The entire cluster is reproducible from code. If all nodes were wiped, terraform apply + Ansible playbooks would restore every service.

Separation of concerns

Each service runs in its own LXC container or VM with dedicated disk, CPU, and memory. No shared container boundaries except where architecturally required.

Defense in depth

External traffic is gated through Cloudflare, then Traefik, then Authentik SSO for admin surfaces. Services without application auth sit behind Authentik.

Hardware realism

All nodes are commodity x86 mini PCs (~$100 used). The design accounts for the overcommit ratios this forces using memory ballooning and CPU weight scheduling.

02Compute & Virtualization

Cluster Topology

Five Proxmox VE 8.x nodes on a flat Layer 2 network (192.168.86.0/24), managed as a single cluster with shared corosync quorum and a distributed Ceph storage pool.

Node	IP	Primary Workloads
`pve1` (thinkcentre1)	`192.168.86.29`	Primary management, Authentik, Traefik
`pve2` (thinkcentre2)	`192.168.86.30`	ARR stack, SDR scanner, K8s worker-0
`pve3` (thinkcentre3)	`192.168.86.31`	Pwnagotchi, K8s worker-1
`tower1`	`192.168.86.130`	TrueNAS VM, Home Assistant, K8s control plane
`zotac`	`192.168.86.147`	Zigbee2MQTT, K8s worker-2

Workload Types

LXC containers are the primary unit of service isolation. Proxmox LXC uses Linux namespaces and cgroups with no hardware virtualization overhead, making them lighter than full VMs while still providing strong isolation. Most services — Traefik, Authentik, monitoring, the ARR stack — run as LXC containers.

Full VMs are used only where bare-metal isolation is required: TrueNAS (kernel-level ZFS and raw disk passthrough), Home Assistant OS (USB device passthrough for Zigbee), and Talos Kubernetes nodes (immutable OS that manages its own kernel).

Docker Compose inside LXC is used for multi-container services (ARR stack, Authentik, monitoring, Mailcow). This avoids nested VM overhead while preserving Docker's inter-container networking model.

Resource Allocation Philosophy

CFS CPU weight scheduling (cpuunits) expresses priority under contention. Traefik (weight 2048) gets twice the CPU time of the ARR stack (weight 1024) at saturation. When cores are idle, weights are irrelevant.

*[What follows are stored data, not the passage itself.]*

First-principles data

TaSi₆C₇ (R3m), Ge_{C} (site 7 of 7), dopant: Ge, 14.3% by SOGGA11 → N(E) within ~0.4 eV of EF 0.234 states/eV per atom
Cd₆SSeTe₄ (Cm) by HSE → calculated maximum bandgap in the neighbourhood of the Fermi energy 1.323 eV, calculated highest occupied to lowest unoccupied eigenvalue gap 1.323 eV
Al₂Y₄O, (100)-oriented film, ~11 Å thick, indexed on the ordered crystal's axes, outermost Y replaced by Er by GGA-PBEsol → WF 3.01 eV
RuCoP₂ (P2₁/m) by GGA-PBEsol (remark: without LO-TO splitting) → top zone-centre optical mode 438 cm⁻¹
Ni₃La₄Sb₈ (Fmm2), Vac_{Ni}⁰ (site 1 of 2), periodic cell with 30 atoms by GGA-PBEsol → N(E) within ~0.4 eV of EF 0.595 states/eV per atom
Cu₂CoRu (P4/mmm), (110) face, film 5.3 angstroms in thickness by PET-OMat-S (machine-learned potential) → surface energy σ 1.99 J m⁻²
Os₂RuP₁₂ (P-1) by HSE → absorption edge at α = 10 μm⁻¹ 2.586 eV, optical reflectivity at a wavelength of 589 nm 37.77 %, real part of the complex refractive index at 589 nm 4.189, extinction coefficient κ (λ = 589 nm) 0.013, real part of the complex refractive index at 193 nm 2.613, extinction coefficient κ (λ = 193 nm) 3.067
Al₄Fe₃Mn₂, (10-10)-oriented film, ~14 Å thick, indexed on the ordered crystal's axes, outermost Al replaced by Si by GGA-PBEsol → magnetic moment 0.86 μB per atom
Mg₄TeS₃O₁₆ (P-43m) by HSE → median photon energy hν for optical transitions 14.16 eV
InBiS2, (100) film, about 12 Å thick (on the ordered crystal's own axes), with Se for the outermost S by HSE → N(E) within ~0.2 eV of EF 0.085 states/eV per atom
ScY₂Te₂ (P4/mbm), (101) face, film 12.4 angstroms in thickness by HSE12s → N(E) within ~0.2 eV of EF 0.733 states/eV per atom
Bi₃Au₄Na₂Rb₆Sb (Cm) by GGA-PBEsol → electron effective mass m* 0.28 m₀
AlSc₃Y₂N₆ (C2), Vac_{N}⁰ (site 1 of 3), 48-atom cell, μi = μi(pure element) by r2SCAN+D3(BJ) → energy of formation 3.64 eV
FeRuSi (Cmcm), Co_{Fe}, dopant: Co, 25% by AM05 → N(E) within ~0.4 eV of EF 0.928 states/eV per atom, spin polarization around the Fermi energy -22.49 %, M_tot per cell 7.492 Bohr magnetons, largest atomic spin magnetic moment 1.918 Bohr magnetons
ZnSn₂Mg₃O₆ (Pm), F_{O} (next to 1 Mg and 3 Sn), on 1 of 24 sublattice sites by SevenNet-l3i5+D3(BJ) (machine-learned potential) → energy of substitution -0.48 eV
IrRhCo2 (I-4m2), Ni substituting for Rh, 1 in 9 by GGA-PBEsol → N(E) within ~0.4 eV of EF 1.417 states/eV per atom, spin polarization around the Fermi energy -9.52 %, M_tot per cell 19.51 Bohr magnetons, largest atomic spin magnetic moment 1.217 Bohr magnetons
Ni2HfGe2 (I4/mmm), Cu substituting for Ni, 25% Cu by r²SCAN → N(E) within ~0.4 eV of EF 0.453 states/eV per atom
Mo₂W₂Ta₃ (P-1), (010) face, film 17.9 angstroms in thickness by vdW-DF3-opt1 (remark: doubtful: a label or description may not fit the structure that was computed) → WF 4.53 eV
Pt₃Hf₂ (I4/mmm), (001) face, film 21.8 angstroms in thickness by r²SCAN → average nearest-neighbor distance ⟨dNN⟩ 2.762 Å, film thickness t from the outermost nuclear positions 20.44 Å, shortest interatomic contact 2.732 Å
Al₃Co₂Fe (P4/mmm), (101) face, film 5.4 angstroms in thickness by r²SCAN → average nearest-neighbor distance ⟨dNN⟩ 2.401 Å, film thickness t from the outermost nuclear positions 4.644 Å, shortest interatomic contact 2.357 Å
Ni₂ZrMg (P4/mmm) by r²SCAN → average volume per atom 15.0 Å3/atom
AgNi₂Sb₄ (C2/m) by LDA → N(E) within ~0.4 eV of EF 0.398 states/eV per atom
TiHf4NbC6 (P3m1), Zr substituting for Hf (site 1 of 4), 1 in 16 by MACE-MPA-0 (machine-learned potential) → energy of substitution 0.37 eV
AlNiCo₂ (I-4m2) by r²SCAN → N(E) within ~0.4 eV of EF 0.760 states/eV per atom, spin polarization around the Fermi energy -59.33 %, largest atomic spin magnetic moment 1.842 Bohr magnetons
AgScSe₂ (P2₁2₁2₁), (001) face, film 13.1 angstroms in thickness by r²SCAN → surface energy σ 0.47 J m⁻²
InTe-II, Sb_{In}, dopant: Sb, 6.25% by WC (remark: doubtful: the k-mesh, or the interpolation on it, may be too coarse) → N(E) within ~0.4 eV of EF 0.456 states/eV per atom
Sr2Zn4GaSn3 (P-4m2), Sb substituting for Sn (4-fold site), 1 in 12 by HSE (remark: doubtful: it includes the strain energy of another functional's geometry) → energy of substitution -0.15 eV
CuUSb₂ (P4/nmm), (101) face, film 7.8 angstroms in thickness by LDA → WF 4.54 eV
Mo₂S₃Te (P2/m), atomically thin sheet, 2 layers thick by HSE06+D3 → EA 3.43 eV
NbTaAl₂O₈ (Cm), N_{O} (site 8 of 8), dopant: N, 6.25% by r²SCAN → M_tot per cell 1 Bohr magnetons, largest atomic spin magnetic moment 0.586 Bohr magnetons
WTe₂ (Pmn2₁), atomically thin sheet, 2 layers thick by r²SCAN → N(E) within ~0.2 eV of EF 0.146 states/eV per atom
In₂PtY₆ (P-62m), Hf_{Y} (14-fold site), on 1 of 18 sublattice sites by r2SCAN+SOC → N(E) within ~0.4 eV of EF 1.177 states/eV per atom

VMs support memory ballooning — the hypervisor reclaims idle RAM down to a guaranteed floor. LXC containers are hard-limited by cgroups. The ThinkCentre nodes run at roughly 2–3× CPU overcommit and 2× RAM overcommit, which works in practice because most services idle the majority of the time.

Service	Type	CPU Weight	Tier
Traefik	LXC	2048	Critical
TrueNAS	VM	1500	High
K8s Control Plane	VM	1200	High
Authentik	LXC	1200	High
K8s Workers, ARR, Plex, Jellyfin	mixed	1024	Normal
Monitoring, OpenClaw	LXC	800	Low
Recipe Site, WireGuard, Libby Alert	LXC	512	Minimal

03Storage Architecture

Storage is segmented into three tiers with distinct purpose and failure modes.

Local LVM

Per-node, high-speed

Each Proxmox node has a primary SSD formatted as LVM. All LXC container disks and VM OS disks live here. Fast. Not replicated — if a node dies, containers on it are offline until recovery.

Ceph Pool

Distributed, 3× replicated

Six OSDs (three SSDs + three HDDs) across multiple nodes. Backs Kubernetes VM disks, enabling VM live migration. Mixed SSD/HDD causes OSD latency divergence under heavy write workloads — monitored via Grafana.

TrueNAS Scale

NFS, ZFS, NAS

Full VM on tower1 with raw disk passthrough. ZFS provides checksumming, transparent compression, and native snapshots. Exports NFS shares to the ARR stack, Plex, and Jellyfin.

Known failure mode: NFS cascade

Ceph slow ops under heavy write I/O → TrueNAS ZFS write stall → NFS hangs → Proxmox host NFS mount stalls → LXC processes block on file I/O. NFS is mounted at the Proxmox host level and bind-mounted into LXCs — recovery requires action on the host node, not inside the container. Grafana alerts on ceph health != HEALTH_OK.

04Networking & Traffic Flow

All nodes connect to a flat 192.168.86.0/24 LAN via a managed switch behind a Google Nest WiFi Pro router. The Nest handles NAT, DHCP, DNS forwarding, and hairpin NAT. VLAN segmentation is deferred until VLAN-aware APs replace the Nest — the design is structured so VLANs can be added without touching service configs.

External Traffic Path

External client

Resolves *.woodhead.tech via Cloudflare DNS

↓

Cloudflare DNS

Returns public WAN IP (updated every 5 min by DDNS cron)

↓

Google Nest (router)

Port forward: 80/443 → 192.168.86.20, 51820 UDP → 192.168.86.39

↓

Traefik LXC 192.168.86.20
TLS termination (wildcard *.woodhead.tech), SNI routing to backend

↓

Backend service

Plaintext HTTP on the LAN. Authentik forwardAuth if required.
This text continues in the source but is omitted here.